Let \[ \sum_{g \in S_3} a_g g \] be any linear combination such that the image is $0$. Since the coefficient of the first component is $0$, then \[ \sum_{g \in S_3} a_g = 0 \] and since the coefficient of the second component is $0$ then \[ \sum_{g \in S_3} sgn(g) a_g = 0 \] so, by taking the sum and the difference, we immediately have $a_1 + a_{(123)} + a_{(132)} = 0$ and $a_{(12)} + a_{(13)} + a_{(23)}= 0$.

Now, look at the corresponding matrices (see attachment).
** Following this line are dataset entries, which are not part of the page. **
Estimated by a model fitted to DFT

estimated HSE gives a cobalt interstitial defect paired with tellurium substituting for oxygen (Coᵢ–Te_O) in magnesium monoxide in Fm3̄m, no. 225 an E_bind for Te_O[0] + Coᵢ[-] → (Te_O–Coᵢ)[-] (positive = bound) of 0.76 eV.

surrogate HSE gives lithium substituting for gallium paired with hafnium substituting for gallium (Li_Ga–Hf_Ga) in zinc-blende gallium monophosphide in F4̄3m, no. 216 an E_bind for neutral defects (positive = bound) of 2.63 eV.

surrogate HSE gives tantalum substituting for aluminum paired with nitrogen substituting for oxygen (Ta_Al–N_O) in alpha-aluminum(III) oxide in R3̄c, no. 167 (remark: shallow levels aren't counted) an Ec − ε(5+/3+) of 7.8 eV.

ML-HSE gives a missing silicon atom paired with magnesium substituting for silicon (v_Si–Mg_Si) in zinc-blende Si₀.₅Ge₀.₅ in F4̄3m, no. 216 (alloy with ordered site occupancy) (remark: shallow levels aren't counted) an ε(-/2-) − Ev of 0.7 eV.

estimated HSE gives an iron interstitial defect paired with scandium substituting for gallium (Feᵢ–Sc_Ga) in wurtzite gallium mononitride in P6₃mc, no. 186 an E_bind for Sc_Ga[0] + Feᵢ[+] → (Sc_Ga–Feᵢ)[+] (positive = bound) of 0.24 eV.

estimated HSE gives a sodium interstitial defect paired with a missing hafnium atom (Naᵢ–v_Hf) in monoclinic hafnium(IV) oxide in P2₁/c, no. 14 an E_bind for v_Hf[4-] + Naᵢ[+] → (v_Hf–Naᵢ)[3-] (positive = bound) of 3.46 eV.

estimated HSE predicts that phosphorus substituting for nitrogen paired with carbon substituting for nitrogen (P_N–C_N) in wurtzite aluminium nitride in P6₃mc, no. 186 (remark: shallow levels aren't counted) has an ε(0/-) − Ev of 2.16 eV.

ML-estimated HSE predicts that a carbon interstitial defect paired with magnesium substituting for indium (Cᵢ–Mg_In) in zinc-blende indium monophosphide in F4̄3m, no. 216 (remark: shallow levels aren't counted) has an ε(0/-) − Ev of 1 eV.

surrogate HSE gives silicon substituting for copper paired with arsenic substituting for oxygen (Si_Cu–As_O) in cuprite red copper oxide an E_bind for As_O[0] + Si_Cu[+] → (As_O–Si_Cu)[+] (positive = bound) of 0.85 eV.

ML-estimated HSE predicts that a hydrogen interstitial defect paired with cadmium substituting for zirconium (Hᵢ–Cd_Zr) in m-zirconium(IV) oxide (remark: shallow levels aren't counted) has an ε(+/0) − Ev of 0.93 eV.

surrogate HSE gives a missing molybdenum atom paired with niobium substituting for molybdenum (v_Mo–Nb_Mo) in 2H-moly disulfide in P6₃/mmc, no. 194 an E_bind for Nb_Mo[-] + v_Mo[2-] → (Nb_Mo–v_Mo)[3-] (positive = bound) of -0.64 eV.

surrogate HSE gives Biᵢ migration in zinc-blende ZnTe in F4̄3m, no. 216 (-1 charge state) a migration barrier of 0.96 eV.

Estimated by a model fitted to DFT

## TaO₂ (100) grown on Sb₂Te₃ (0001)
ML-estimated r²SCAN+rVV10 results
remark: this method failed a lab check: work of separation
work of separation: 0.25 J/m²

## K₂PdCl₆ (110) grown on RbCl (100)
ML-estimated r²SCAN+rVV10 results
work of separation: 0.17 J/m²

## Ni(111) on CoSi(110) (FeSi structure)
ML-estimated r²SCAN+rVV10 results
remark: this method has passed no lab check, and failed one on pairs that react
work of separation: 3.9 J/m²

## BaNb₄O₆ (001) grown on SrO (100)
ML-estimated r²SCAN+rVV10 results
remark: this method failed a lab check: work of separation
work of separation: 1.07 J/m²

## PrCd (100) grown on FeNi₃ (110)
ML-estimated r²SCAN+rVV10 results
work of separation: 3.7 J/m²

## PtSi (100) grown on Si (110)
ML-estimated r²SCAN+rVV10 results
remark: this method failed a lab check: work of separation
work of separation: 2.71 J/m²

## Nb₃Pt (110) grown on Ti₃Ge (110)
ML-estimated r²SCAN+rVV10 results
work of separation: 3.92 J/m²

## Ni₂B (110) grown on ZrGeO₄ (001)
ML-estimated r²SCAN+rVV10 results
remark: this method failed a lab check: work of separation
work of separation: 1.51 J/m²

Estimated by a model fitted to DFT

1. zinc-blende InP, copper–hydrogen complex (Cu<sub>In</sub>–H<sub>i</sub>): surrogate DFT-HSE06 (remark: shallow levels aren't counted) charge-state transition level (0/-) referenced to the VBM 0.15 eV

Estimated by a model fitted to DFT

ML-predicted r²SCAN+rVV10 predicts that the LaRu2(100) [Fd-3m]/PdSi(011) [Pnma] interface has a work of interfacial separation of 3.32 J/m².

Rough figures, taken from calculations and perturbed at random.

The table lists the approximate DFT-r2SCAN energy of segregation to the interface from within InP for interfacial Bi occupying As or P lattice sites in the In0.5Ga0.5As/InP(001) heterostructure (at a coverage of 0.72 × 10¹⁴ atoms cm⁻²) as about -0.06 eV.
Property: energy of segregation to the interface from within Si0.5Ge0.5; system: Se_Ge or Se_Si at the Si0.5Ge0.5/Ge(001) heterointerface (at a coverage of 1.55 × 10¹⁴ atoms cm⁻²) (remark: the alloy is an ordered stand-in); approximate DFT-r2SCAN value: about 0.04 eV.
The approximate DFT-r2SCAN prediction for the energy of segregation to the interface from within Si0.75Ge0.25 of F as an interstitial at the interface of Si0.75Ge0.25 on Si(110) (0.6×10¹⁴ per cm²) (remark: the alloy is an ordered stand-in) is 0.01 eV.
Approximate DFT-HSE06 predicts the energy of segregation to the interface from within InP for interfacial S occupying As or P lattice sites in the In0.5Ga0.5As/InP(001) heterostructure (at a coverage of 1.43 × 10¹⁴ atoms cm⁻²) to be about -0.1 eV.
Here the energy of segregation to the interface from within GaAs for C in place of As at the interface of AlAs on GaAs(001) (1.56×10¹⁴ per cm²) is given by approximate DFT-HSE06 as about -0.42 eV.
Using approximate DFT-r2SCAN, we find that the solute segregation energy ΔE_seg referenced to a bulk-like site in Ge for Pb_Ge or Pb_Si at the Si0.5Ge0.5/Ge(001) heterointerface (at a coverage of 0.78 × 10¹⁴ atoms cm⁻²) (remark: the alloy is an ordered stand-in) is about -0.1 eV.
When Tl in place of Ge or Si at the interface of Ge on Si0.25Ge0.75(001) (0.79×10¹⁴ per cm²) (remark: the alloy is an ordered stand-in) is treated with approximate DFT-r2SCAN, the energy of segregation to the interface from within Si0.25Ge0.75 is -0.1 eV.
For substitutional Te on the As site at the Al0.5Ga0.5As/GaAs(001) interface (at a coverage of 0.78 × 10¹⁴ atoms cm⁻²), approximate DFT-r2SCAN gives the energy of segregation to the interface from within Al0.5Ga0.5As as about 0.0 eV.
The short answer is that the approximate DFT-HSE06 energy of segregation to the interface from within Si0.25Ge0.75 for Zn in place of Ge or Si at the interface of Ge on Si0.25Ge0.75(001) (1.59×10¹⁴ per cm²) (remark: the alloy is an ordered stand-in) is about -0.1 eV.
The approximate DFT-r2SCAN prediction for the solute segregation energy ΔE_seg referenced to a bulk-like site in Ge of the GaAs/Ge(110) heterojunction with Sn replacing an interfacial Ge atom (at a coverage of 0.73 × 10¹⁴ atoms cm⁻²) is about -0.2 eV.
The solute segregation energy ΔE_seg referenced to a bulk-like site in Si obtained with approximate DFT-HSE06 for the GaP/Si(001) heterojunction with N replacing an interfacial Si atom (at a coverage of 1.69 × 10¹⁴ atoms cm⁻²) (remark: another sort of site lies lower) is -0.50 eV.
Approximate DFT-HSE06 puts the energy of segregation to the interface from within In0.5Al0.5As for interfacial Mg occupying Al or In lattice sites in the In0.5Al0.5As/InP(001) heterostructure (at a coverage of 1.43 × 10¹⁴ atoms cm⁻²) at about -0.06 eV.
For Bi_Ge or Bi_Si at the Si0.5Ge0.5/Si(111) interface (at a coverage of 1.95 × 10¹⁴ atoms cm⁻²) (remark: the alloy is an ordered stand-in), the energy of segregation to the interface from within Si0.5Ge0.5 at the approximate DFT-r2SCAN level of theory is about -0.1 eV.
For Sn substituting for Ge or Si at the Si/Si0.75Ge0.25(001) interface (at a coverage of 1.66 × 10¹⁴ atoms cm⁻²) (remark: the alloy is an ordered stand-in), the solute segregation energy ΔE_seg referenced to a bulk-like site in Si expected from approximate DFT-HSE06 is about 0.1 eV.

The coefficient of the entry $(1,1)$ is $a_{1} - a_{(132)} + a_{(23)} - a_{(13)}$, and the coefficient of the entry $(2,2)$ is $a_{1} - a_{(123)} - a_{(23)} + a_{(13)}$. Taking the sum, we have $2 a_1 - a_{(132)}- a_{(123)} = 0$, but since $a_1 + a_{(123)} + a_{(132)} = 0$ we get $a_1 = 0$ and so $a_{(123)} = -a_{(132)}$. Taking the difference instead, we get $a_{(23)} = a_{(13)}$. Looking at the entries $(1,2)$ and $(2,1)$, we have $-a_{(123)} + a_{(132)} + a_{(12)} - a_{(23)} = 0$ and $a_{(123)} - a_{(132)} + a_{(12)} - a_{(13)} = 0$, and now taking the sum, since $a_{(13)} = a_{(23)}$, we have $a_{(12)} = a_{(13)}$ as well and so they are all $0$, since the sum is $0$. Taking now the difference, we get $a_{(123)} = a_{(132)}$, but they are opposite and so they are both $0$ as well.

In conclusion, all the coefficients are $0$, so the map is injective, so it is an isomorphism.